Section 2: Elements of a World-Class Blocking Strategy

The remainder of this article highlights the critical elements in a world-class blocking strategy. Of course, not everyone needs to have a sophisticated world-class blocking strategy, so pick and choose which of the following strategy elements are needed by your particular organization.

  1. Identify talent needs of competitors. It’s relatively easy to find out when competitors are hiring, and for what type of talent, because they post their jobs on their corporate websites. If you track their jobs over time, you can often identify patterns in recruiting practices that will help you predict possible poaching activity. Obviously, if they’re doing a great deal of recruiting for a particular job type or job family, individuals within that job family at your organization are at risk of being poached away. Conversely, if they’re doing no hiring in a job category, your blocking efforts can be temporarily relaxed.
  2. Use “dry search” to identify which employees are most likely to be targeted by others. When wolves attack, they don’t go after every sheep. Instead, they target the most vulnerable or the fattest, juiciest sheep they can find. Recruiters are no different. As a result, you want to identify which of your employees are most likely to be poached away and which ones are the least vulnerable. Use an executive search professional with expertise in your industry or a functionally aligned executive recruiter. Headhunters make their living by poaching employed individuals.
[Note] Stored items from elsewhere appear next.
Relaxed point defects in AlGaBeO4 (Pnma)

Each is one defect in a periodic cell, named by the atoms that it adds and removes. Nearby atoms may have rearranged, and its site needn't be the most stable one. Unless it was free, the lattice is the bulk crystal's, which may come from another functional.

One interstitial F atom (Al16Be16FGa16O64, charge -1), loosely relaxed in r2SCAN:
113
Lattice="0 -5.57 -8.949 0 5.57 -8.949 9.6309 -5.57 0" pbc="T T T"
Al 4.833 -2.779 -15.67
Ga 2.162 -1.394 -15.669
Ga 7.45 -4.182 -15.611
O 5.641 -4.187 -14.682
O 3.34 -2.785 -14.624
O 8.091 -2.677 -14.573
O 0.498 -1.394 -14.63
O 5.454 -1.393 -14.58
O 3.343 0.001 -14.628
O 8.059 -5.671 -14.541
O 0.805 1.389 -14.396
Be 3.765 -1.392 -13.684
Al 9.629 -5.562 -13.408
Ga 2.63 -4.171 -13.446
Al 9.603 -2.776 -13.427
Ga 6.942 -1.395 -13.389
F 2.255 -1.387 -13.283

They are the very best poachers and tend to know or be able to quickly identify which individuals would be prime targets. Ask such recruiters to conduct a “dry search,” which is a scan of your organization’s organizational chart and employee profiles to see which individuals are least and most likely to be desirable by an outside firm. Of course, you have to rely on their ethics not to actually poach the desirable people after they’ve identified them, but if you work with them regularly, that’s not likely to be a problem.
  3. Ask retained search professionals to be on the lookout. Talk to your retained search firm and ask them to note any competitive intelligence about what jobs major players are actively recruiting for and which firms are involved. You can also, if you’re feeling bold, ask them to be on the lookout for your own employees who initiate a job search (knowing who is looking can give you an opportunity to re-recruit them).